* Work item *
Use the call transcript below to answer these short questions.
(a) Which two kinds of bookings does Jeffrey T. Sprague ask Brad for?
(b) Whom does Brad M. Cerepak say he will ask to follow up?
(c) Which firm does the operator name when introducing Steven Winoker?

* Page text *
I guess the other $0.01 which is missing in that reconciliation is a little bit better corporate based on our cost controls Jeff. Jeffrey T. Sprague – Vertical Research Partners: And then just a quick one and I will move on. Brad, can you give us the organic bookings in general and energy specifically?

Brad M. Cerepak

Management

Oh, boy, I don’t think I had that data in hand right now. I will ask Paul to follow-up with you on that.

Paul E. Goldberg

Management

Yes, give it to the entire group Jeffrey T. Sprague – Vertical Research Partners: All right, great. Thank you.

Operator

Operator

Your next question comes from Steven Winoker of Bernstein Research. Steven Winoker – Sanford C. Bernstein & Co.: Thanks and good morning all.

Robert A. Livingston

Management

Good morning.

Brad M. Cerepak

Management

Good morning. Steven Winoker – Sanford C. Bernstein & Co.: I would be help to continue get a little more color on the energy business but just in light of the overall macro concerns that are out there and your particular exposure at the basin level, what you’re hearing from customers, I mean are typically allow these customers or folks who spend what they make. And just how you’re looking at that business over the short to medium-term?

* Data shown *

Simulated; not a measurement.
{"formula": "Rb2Na2CeS4", "space_group": "C2/m", "property": "relaxed structure and formation energy", "method": {"name": "r²SCAN+rVV10", "program": "dft", "known_error": "On compounds with a large volume per atom in our tests, it missed measured formation enthalpies by 0.06 eV per atom and volumes by 1.7% on average. Its competing phases and elements may have used any of our builds. Put on one zero, their energies agreed within 0.13 meV per atom in nine of ten, but about one magnetic run in fifty ended in another state."}, "notes": ["A learned potential took the relaxation's first steps, and DFT finished it. No distortion of lower symmetry was looked for, except any that an order of spins or orbitals brings, so the crystal may be unstable against one.", "The hull is built from a list of measured and predicted phases of these elements, in the same method. Most of those were relaxed by a learned potential and then loosely by DFT, which in a few left the potential's cell as it was.", "A label such as S1 counts that element's sites, in the structure's order.", "The formation energy is relative to bcc Rb, bcc Na, fcc Ce and orthorhombic S₈.", "Our list of phases has no other structure of this formula, so none was compared.", "r²SCAN leaves the 4f electron of trivalent Ce at the Fermi level, which can make an insulator a metal. A partly filled 4f shell has several states in r²SCAN, and a calculation can end in one that is up to 0.1 eV per atom above the lowest.", "The gap in r²SCAN+rVV10 is typically 20 to 30% too narrow, by our tests."], "caution": "Some of these results are doubtful; see the notes after them.", "structure": {"cell": {"a": 15.734, "b": 4.289, "c": 7.794, "beta": 111.44}, "sites": [["Rb", "4i", 0.1371, 0, 0.555], ["Na", "4i", 0.32, 0, 0.0244], ["Ce", "2a", 0, 0, 0], ["S", "4i", 0.187, 0, 0.1767], ["S", "4i", 0.4951, 0, 0.229]], "relaxed_in": "r²SCAN+rVV10", "before_relaxation": {"source": "a calculated one from the Alexandria database", "space_group": "C2/m", "cell": {"a": 15.986, "b": 4.346, "c": 8.012, "beta": 112.66}, "sites": [["Rb", "4i", 0.14, 0, 0.5484], ["Na", "4i", 0.3218, 0, 0.0266], ["Ce", "2a", 0, 0, 0], ["S", "4i", 0.1875, 0, 0.1729], ["S", "4i", 0.499, 0, 0.2239]]}}, "values": {"formation_energy_eV_per_atom": -1.581, "energy_above_hull_meV_per_atom": 61, "cohesive_energy_eV_per_atom": 3.87, "band_gap_eV": 1.29, "gap_is_direct": true, "least_direct_gap_eV": 1.29, "density_g_per_cm3": 3.29, "volume_Å3_per_atom": 27.2, "magnetic_order": "none", "dimensions_of_bonding": 3, "is_polar": false, "nearest_neighbours_Å": {"Na–S": 2.63, "Ce–S": 2.75, "Rb–S": 3.32}, "neighbours": {"Rb": "7 S at 3.32 to 3.78 Å and 3 Na (1 at 3.74 and 2 at 3.77 Å)", "Na": "4 S (3 at 2.63 and 1 at 2.76 Å) [NaS₄ tetrahedron, angles 100 to 122°]", "Ce": "6 S (2 at 2.75 and 4 at 2.81 Å) [CeS₆ octahedron, angles 80 to 100°]", "S1": "3 Na (2 at 2.63 and 1 at 2.76 Å), 1 Ce at 2.75 Å and 3 Rb (1 at 3.32 and 2 at 3.52 Å)", "S2": "1 Na at 2.63 Å, 2 Ce at 2.81 Å and 4 Rb (2 at 3.45 and 2 at 3.78 Å)"}, "shortest_distances_of_other_pairs_Å": {"Na–Na": 3.0, "Na–Ce": 3.61}, "lowest_mixture_of_other_formulas": [{"formula": "Rb3NaCe2S6", "space_group": "C2/m", "share_of_atoms": 0.667, "formation_energy_eV_per_atom": -1.821, "structure_is_from": "Alexandria"}, {"formula": "Na2S", "space_group": "Fm-3m", "share_of_atoms": 0.167, "formation_energy_eV_per_atom": -1.271, "structure_is_from": "the Materials Project"}, {"formula": "RbNaS", "space_group": "P4/nmm", "share_of_atoms": 0.167, "formation_energy_eV_per_atom": -1.297, "structure_is_from": "the Materials Project"}], "energy_above_that_mixture_meV_per_atom": 61}, "notes_on_the_results": {"notes": ["Through its 4 S, Na shares edges with 2 Na and 2 Ce, and corners with 2 Na (Na–S–Na 109°) and 1 Ce. Through its 6 S, Ce shares edges with 4 Na and 2 Ce, and corners with 2 Na. That count leaves out Rb.", "No moments survive from a start with parallel spins.", "The band gap is direct, at the zone-boundary point k = (1, 0, 0). The conduction bands are as low at Γ, to within 0.01 eV. Here k is in the reciprocal axes of the conventional cell.", "Its Ce comes out tetravalent, with no moment, which is doubtful in a compound without N, O, F or Cl: in our tests Ce was trivalent in all 30 such compounds that had a gap and a measured structure, though most of their formulas ask for that. So the real crystal, if it exists, may have moments on Ce, and then a narrower gap or none, whatever the method's usual error."]}, "run_times": {"relaxation_and_ground_state": ["The learned potential PET-MAD, first guess at the structure, which DFT may not use (9 atoms): 11 s on 4 vCPUs (AMD EPYC).", "r²SCAN+rVV10 single point, 2 runs (9 atoms): 15 s (48 k-points, spin-polarised) and 17 s (160 k-points) on 4 vCPUs (Intel Xeon).", "r²SCAN+rVV10 relaxation (9 atoms, 48 k-points, 5 steps): 5 s on 16 vCPUs (AMD EPYC).", "r²SCAN+rVV10 single point with band energies (9 atoms, 48 k-points, bands at 88 k-points): 7 s on 16 vCPUs (Intel Xeon).", "r²SCAN+rVV10 single point with band energies (9 atoms, 48 k-points, bands at 10 k-points): 12 s on 4 vCPUs (Intel Xeon).", "Together these used 6.9 vCPU-minutes."]}}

* Reply to the exercise *
(a) Organic bookings in general and energy specifically
(b) Paul
(c) Bernstein Research